My daughter and I love sweet potato biscuits so I knew I was going to have to try this cornbread. I’m normally not a lover of sugar in my cornbread, but it works with the sweet potatoes in this recipe. I did omit the pumpkin pie spice, though. We enjoyed ours by slicing into wedges and cutting them open and putting pats of butter inside. Very good. I used White Lily Self-rising cornmeal mix since that’s what I had in my pantry anyway.

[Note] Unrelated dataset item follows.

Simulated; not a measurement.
{"formula": "LiAg2In", "space_group": "Fm-3m", "property": "orbital make-up of the electronic states", "method": {"name": "r²SCAN, with Löwdin's projections of the states", "program": "our DFT code", "known_error": "In our tests on 61 crystals, our DFT code and VASP agreed within 0.05 eV on a centre and 1 point on a share nine times in ten, but another choice of orbitals often changes a share by 10 to 60% of itself, and typically moves a centre by 0.1 eV, or by 0.3 for an early metal's d and 0.7 for a metal's p."}, "notes": ["Our DFT code projects the states on free atoms' orbitals, made orthogonal by Löwdin's method, and our own script averages over energy, so counts and shares are approximate.", "A shell's centre is the mean energy of the middle 80% of its filled states, over all its element's atoms, and its marks are the means around their 10% and 90% points. Its count includes its share of the bonds, so a formally empty shell has one too.", "Energies are from the Fermi level, and states are counted down to −12 eV, or −17 for In 5s and In 5p. A shell may have gaps between its marks, so its centre is a mean and needn't be a level. Weight in a distant band can pull a mark far out, and the centre too.", "Densities of states are of both spins, and are converged to about 5%, except beside narrow peaks and in dips. Those at the Fermi level are averaged over about 0.1 eV, so beside a steep edge they take in its tail.", "The rest of the states lies in shells that aren't named, such as most elements' outer s, or in no orbital, as between the atoms. Most metals' empty p shells aren't projected on, so their neighbours' counts and shares take in part of that weight.", "These states are calculated without spin–orbit coupling, which would split In 5p."], "structure": {"cell": {"a": 6.571}, "sites": [["Li", "4a", 0, 0, 0], ["Ag", "8c", 0.25, 0.25, 0.25], ["In", "4b", 0.5, 0.5, 0.5]], "relaxed_in": "r²SCAN", "starting_structure": "a measured one from the Crystallography Open Database"}, "values": {"filled_shells": {"Ag 4d": {"electrons_per_atom": 9.8, "centre_eV": -5.1, "lower_mark_eV": -5.8, "upper_mark_eV": -4.3}, "In 5s": {"electrons_per_atom": 1.4, "centre_eV": -5.97, "lower_mark_eV": -7.9, "upper_mark_eV": -1.4}, "In 5p": {"electrons_per_atom": 2.8, "centre_eV": -2.64, "lower_mark_eV": -5.8, "upper_mark_eV": -0.4}}, "states_at_the_fermi_level_per_eV_per_atom": 0.27, "mean_states_per_eV_per_atom_in_ranges_from_the_fermi_level": {"−1.5 to 0 eV": 0.3, "−0.3 to 0 eV": 0.28, "0 to 0.3 eV": 0.26, "0 to 1.5 eV": 0.22}, "shares_at_the_fermi_level_percent": {"In 5p": 60, "Ag 4d": 9, "In 5s": 7, "the rest": 24}, "states_at_the_fermi_level_per_eV_per_atom_of_its_element": {"Ag 4d": 0.051, "In 5s": 0.079, "In 5p": 0.64}}, "ground_state": {"method": "r²SCAN", "program": "our DFT code", "energy_above_hull_meV_per_atom": 0, "magnetic_order": "none"}, "notes_on_the_results": {"notes": ["Within 1.5 eV of the Fermi level the density of states, per eV and atom and averaged over about 0.1 eV, is highest (0.33) at −1.20 eV. Within 1.5 eV of the Fermi level it is lowest (0.17) at the upper end of that range."]}, "run_times": {"this_property": ["Our DFT code, r²SCAN single point with density of states (4 atoms, 9×9×9 k-mesh, 17×17×17 k-mesh for the density of states): 8 s on 4 vCPUs (AMD EPYC)."]}}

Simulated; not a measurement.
{"formula": "Pb2Cm2O7", "space_group": "Fd-3m", "property": "effective masses", "method": {"name": "r²SCAN without spin–orbit coupling or phonons, as the bare bands' conductivity masses, averaged over each edge's carriers at 300 K", "program": "The DFT code and BoltzTraP2 26.3.1", "known_error": "We have no test on magnets or on f bands, whose masses depend strongly on the functional."}, "notes": ["The distance to the next band is the least at one k-point, among the states within 0.1 eV of the edge.", "The masses are averaged over magnetic domains.", "The moments are held in their order, which a real crystal may have lost at 300 K. Another order, even of nearly the same energy, can halve or double a heavy mass.", "In reality an actinide's 5f bands are much changed by spin–orbit coupling and by correlation, which are left out, so the figures for any edge that is made of them are only a rough guide.", "Coordinates of k are in the reciprocal axes of the conventional cell.", "The remaining notes are on the crystal's structure and ground state.", "Nearly all the compounds of Cm from which the hull is built are copies of like elements' compounds, so a missing competing phase is likelier than usual.", "The ground state's two gaps alone don't show whether spin–orbit coupling has inverted the bands.", "With spin–orbit coupling a gap in r²SCAN is usually too narrow, unless the bands are inverted, so it needn't be nearer the real one than the gap without.", "r²SCAN can choose the wrong magnetic order, or give one to a crystal that really has none."], "caution": "Some of these results are doubtful; see the notes after them.", "structure": {"origin_choice": 2, "cell": {"a": 10.855}, "sites": [["Pb", "16c", 0, 0, 0], ["Cm", "16d", 0.5, 0.5, 0.5], ["O", "8b", 0.375, 0.375, 0.375], ["O", "48f", 0.3431, 0.125, 0.125]], "relaxed_in": "r²SCAN", "starting_structure": "a guess, made by putting other elements into another crystal's structure, with its cell estimated from like compounds, by learned potentials and a fit to DFT's volumes"}, "values": {"electron_mass_mₑ": 0.27, "electron_density_of_states_mass_mₑ": 0.26, "effective_density_of_conduction_states_at_300_K_per_cm3": 3.3e+18, "conduction_bottom_at": "Γ", "distance_to_the_next_conduction_band_of_its_spin_eV": 2.42, "hole_mass_mₑ": 2.6, "hole_density_of_states_mass_mₑ": 4.7, "effective_density_of_valence_states_at_300_K_per_cm3": 2.6e+20, "valence_top_at": "near k = (0.59, 0.59, 0)", "distance_to_the_next_valence_band_of_its_spin_eV": 0.17}, "ground_state": {"method": "r²SCAN", "program": "dft", "energy_above_hull_meV_per_atom": 0, "magnetic_order": "antiferromagnetic"}, "notes_on_the_results": {"notes": ["Spin–orbit coupling, which is left out, takes much of r²SCAN's gap, so the real masses may be far from these, and even several times lighter.", "The gap of these bands, 0.51 eV, is well under HSE06's, 1.61, so a light band's mass is probably too light.", "The remaining notes are on the crystal's structure and ground state.", "At its size, the gap in r²SCAN is typically 20 to 40% too narrow, by our tests, and can be under half the real one."]}, "run_times": {"this_property": ["r²SCAN single point with band energies, 6 runs (22 atoms, 5×5×5 k-mesh, spin-polarised): from 60 s (bands at 46 k-points) to 2.8 min (bands at 320 k-points) on 16 vCPUs (Intel Xeon), summing to 12 min.", "BoltzTraP2, band interpolation and Boltzmann transport (22 atoms, 8 bands, 563 irreducible k-points): 18 s on 4 vCPUs (AMD EPYC).", "Together these used 3.3 vCPU-hours."]}}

I’ve tried all types of cornbread, and this one is a stand out—not only because of it’s luscious texture but because the sweetness is super with really spicy chili. I would use or omit the pumpkin pie spice depending on what you’re serving the bread with. I added about 1/8 teaspoon pumpkin pie spice and may add more if I make it again with Cincinnati chili as the flavor would complement the cinnamon and allspice in the chili. Otherwise I followed the directions precisely.[Trudy N.B.] This cornbread was moist and had just the right amount of sweetness for us. I used the pumpkin pie spice in mine and liked the addition. Everything came together nicely and quickly, assuming the sweet potatoes were already cooked. I served it with chili. This was a hit with our toddler, too. I think it could have used about 1/2 teaspoon more salt, but otherwise it’s a great recipe as written.

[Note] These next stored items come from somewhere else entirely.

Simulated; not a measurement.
{"formula": "NaCeBe2H8", "space_group": "R-3", "property": "magnetic ground state among collinear orders", "method": {"name": "r²SCAN", "program": "dft", "known_error": "On compounds of Ce, Yb and the actinides in our tests, it told rightly whether a magnet has a net moment or is an antiferromagnet in 29 of 41, and gave moments to 30 of 43 that have no magnetic order. Its competing phases and elements may have used any of our builds. Put on one zero, their energies agreed within 0.13 meV per atom in nine of ten, but about one magnetic run in fifty ended in another state."}, "notes": ["The moments are spins alone, and a site's is that within a sphere whose radius is about 0.4 of its atom's shortest bond.", "r²SCAN leaves the 4f electron of trivalent Ce at the Fermi level, which can make an insulator a metal. A partly filled 4f shell has several states in r²SCAN, and a calculation can end in one that is up to 0.1 eV per atom above the lowest.", "The moment on Ce is the spin alone, without the orbital moment, which opposes the spin and is usually larger."], "caution": "Some of these results are doubtful; see the notes after them.", "values": {"magnetic_order": "ferromagnetic", "kind_of_order_is_decided_in_this_method": false, "net_moment_μB_per_formula_unit": 1.0, "magnetisation_T": 0.099, "site_moments_μB": {"Ce": 0.92}, "list_of_orders": [{"order": "parallel spins", "energy_meV_per_magnetic_atom": 0}, {"order": "spins opposed in none of the Ce–Ce pairs at 4.52 Å and all at 7.16 Å", "energy_meV_per_magnetic_atom": 0.0}, {"order": "spins opposed in 2/3 of the Ce–Ce pairs at 4.52 Å and 1/3 at 7.16 Å", "energy_meV_per_magnetic_atom": 0.7}, {"order": "spins opposed in 2/3 of the Ce–Ce pairs at 4.52 Å and 2/3 at 7.16 Å", "energy_meV_per_magnetic_atom": 0.7}]}, "structure": {"cell": {"a": 4.519, "c": 20.007}, "sites": [["Na", "3a", 0, 0, 0], ["Ce", "3b", 0, 0, 0.5], ["Be", "6c", 0, 0, 0.2447], ["H", "6c", 0, 0, 0.1705], ["H", "18f", 0, 0.416, 0.0707]], "relaxed_in": "r²SCAN", "starting_structure": "a calculated one from the Alexandria database"}, "ground_state": {"method": "r²SCAN", "program": "dft", "energy_above_hull_meV_per_atom": 0}, "notes_on_the_results": {"notes": ["By their coarse meshes of k-points, the list's energies can be several meV off.", "The lowest orders that were compared lie within 1 meV per magnetic atom of each other, so in this method the crystal would order only below about 10 K, if at all, unless other pairs of spins couple more strongly.", "The magnetic order is undecided, since the lowest states are too close to rank with confidence. One of them has opposed spins and no net moment, and the values are for another.", "This is the lowest state found from five collinear starts. The list's distances and energies, per Ce, are from rougher runs with fewer k-points, on the structure relaxed from parallel spins. With the full k-points, and relaxed only where that promised a gain, the best other state lies within 0.1 meV per Ce of it. The list leaves out the state without moments, which lies at +639.", "Beside the open 4f shell of trivalent Ce, the gap in r²SCAN usually opens at the 4f levels, and one of this size was typically a third of HSE06's in our tests."]}}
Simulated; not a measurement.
{"formula": "Ti2MoSi", "space_group": "P4/mmm", "property": "Bader charges", "method": {"name": "r²SCAN, with Bader's analysis of the density", "program": "our DFT code", "known_error": "In our tests on over 100 crystals, our DFT code's and VASP's mean charges of an element differed by 0.01 e in the median, and by about 0.3 e at most, in perchlorates, where our DFT code's match a calculation with all the electrons."}, "notes": ["A Bader charge is not an oxidation state: in a salt it's usually smaller, and in an alloy it also counts how the atoms share the space.", "Our own script averages the atoms' charges, and gives any maximum of the density on a bond between two like atoms of a non-metal or metalloid to those atoms.", "Electrons between the atoms, as in an electride, count as an atom's unless the density has a maximum there."], "values": {"mean_charges_e": {"Ti": 1.15, "Mo": -0.86, "Si": -1.44}, "mean_basin_volumes_Å3": {"Ti": 10.2, "Mo": 19.6, "Si": 19.8}}, "structure": {"cell": {"a": 4.209, "c": 3.379}, "sites": [["Ti", "2e", 0, 0.5, 0.5], ["Mo", "1a", 0, 0, 0], ["Si", "1c", 0.5, 0.5, 0]], "relaxed_in": "r²SCAN", "starting_structure": "a calculated one from the Alexandria database"}, "ground_state": {"method": "r²SCAN", "program": "our DFT code", "energy_above_hull_meV_per_atom": 57, "magnetic_order": "none"}, "run_times": {"this_property": ["Our DFT code, r²SCAN single point with Bader charges (4 atoms, 3,388 k-points): 34 s on 4 vCPUs (Intel Xeon)."]}}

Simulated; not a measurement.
{"formula": "Ca2NiRuGe2", "space_group": "P-4m2", "property": "band gap", "method": {"name": "HSE06, without phonons or spin–orbit coupling", "program": "dft", "known_error": "In our tests HSE06 closed several narrow gaps, of up to 0.3 eV, and an optical one of 0.75 eV. A zero can also be false where the real crystal has a lower symmetry."}, "structure": {"cell": {"a": 4.112, "c": 6.935}, "sites": [["Ca", "2g", 0, 0.5, 0.3238], ["Ni", "1a", 0, 0, 0], ["Ru", "1b", 0.5, 0.5, 0], ["Ge", "2g", 0, 0.5, 0.8055]], "relaxed_in": "r²SCAN", "starting_structure": "a calculated one from the Open Quantum Materials Database"}, "values": {"band_gap_eV": 0.0}, "ground_state": {"method": "r²SCAN", "program": "dft", "energy_above_hull_meV_per_atom": 27, "band_gap_eV": 0.0, "magnetic_order": "none"}, "run_times": {"this_property": ["HSE06 single point with band energies (6 atoms, 128 k-points, bands at 3 k-points): 21 s on 16 vCPUs (AMD EPYC)."]}}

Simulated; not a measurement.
{"formula": "Mg2OsH4", "space_group": "Cmcm", "property": "Mössbauer parameters", "of": {"nucleus": "189Os"}, "method": {"name": "r²SCAN", "program": "dft", "known_error": "In our tests its isomer shifts missed 5 measured ones by 0.18 mm/s on average, of a range of 5.3."}, "notes": ["The parameters are for atoms at rest. They are calculated with harder PAW data than usual. Velocities are for the γ ray of 36.2 keV. The coupling is eQVzz, for the ground level's tabulated quadrupole moment Q of +860 mb (Stone, IAEA, INDC(NDS)-0833, 2021).", "The isomer shift is against a source of ¹⁸⁹Ir, from the density at the nucleus by a straight line that is fitted to the measured shifts of 5 sites. So few sites, none of them in an alloy, make the known error itself unsure, and three of them are complex ions, which we calculated in salts of our own choice. We haven't compared this nucleus's calculated couplings with measured ones.", "Spin–orbit coupling is left out, which can move the gradients at and beside Os. In our tests it moved some heavy elements' by next to nothing, and Bi's in Bi₂Se₃ by over half.", "The remaining notes are on the crystal's structure and ground state.", "The gap in r²SCAN is typically 20 to 30% too narrow, by our tests.", "With spin–orbit coupling a gap in r²SCAN is usually too narrow, so it needn't be nearer the real one than the gap without."], "structure": {"cell": {"a": 7.041, "b": 8.384, "c": 4.808}, "sites": [["Mg", "8g", 0.2067, 0.1413, 0.25], ["Os", "4c", 0, 0.8658, 0.25], ["H", "8f", 0, 0.2808, 0.5149], ["H", "8g", 0.2396, 0.8853, 0.25]], "relaxed_in": "r²SCAN", "starting_structure": "a calculated one, made by putting other elements into a structure from the Materials Project or the Crystallography Open Database and relaxing it with the learned potential PET-OMat"}, "values": {"sites": {"Os": {"isomer_shift_mm_per_s": 0.54}}}, "ground_state": {"method": "r²SCAN", "program": "dft", "energy_above_hull_meV_per_atom": 0, "magnetic_order": "none"}, "notes_on_the_results": {"notes": ["By Löwdin's projections, Os's d orbitals hold 7.74 electrons, and dxy + dx²−y² − (dxz + dyz)/2 − dz² is +0.08, with z along the axis of Vzz. These counts move charge from anions to cations, so they compare only between sites with like neighbours, and to about 0.03 electron. A positive imbalance makes Vzz more positive, but uneven p orbitals, which aren't counted, often outweigh it."]}, "run_times": {"this_property": ["r²SCAN single point with electric field gradients (14 atoms, 288 k-points, 800 eV cutoff): 23 s on 4 vCPUs (Intel Xeon).", "r²SCAN single point (14 atoms, 288 k-points): 12 s on 4 vCPUs (Intel Xeon).", "Together these used 2.3 vCPU-minutes."]}}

This is one of the richest, most flavorful cornbreads I have had in a long time. The sweet potato flavor was subtle, but it added a depth of flavor that contrasted nicely with the slight tang from the sour cream and the richness of the eggs and butter. I didn’t have self-rising cornmeal mix, so I made my own. I really hesitated to use the large amount of baking powder suggested in the substitution note. I decided to substitute 1 1/2 cups stoneground cornmeal, 1/2 cup all-purpose flour, 2 teaspoons baking powder, and 1 teaspoon salt. The cornbread rose high and was light and airy (or as airy as cornbread with stoneground cornmeal can be). I loved the bread, but I would hesitate to make it again, at least as written. If I’m going to invest in the calories of five eggs, a stick of butter and a cup of sour cream, it is going to be in a cake instead of cornbread. I might take the idea and incorporate sweet potatoes into my usual, much leaner, cornbread recipe. I might also take the concept and run with it, using a can of pumpkin instead of sweet potatoes. I did use the spice, but I substituted cinnamon for the pumpkin pie spice. We could hardly taste it. If I had to do it over again, I would increase the cinnamon or pumpkin pie spice to a full teaspoon.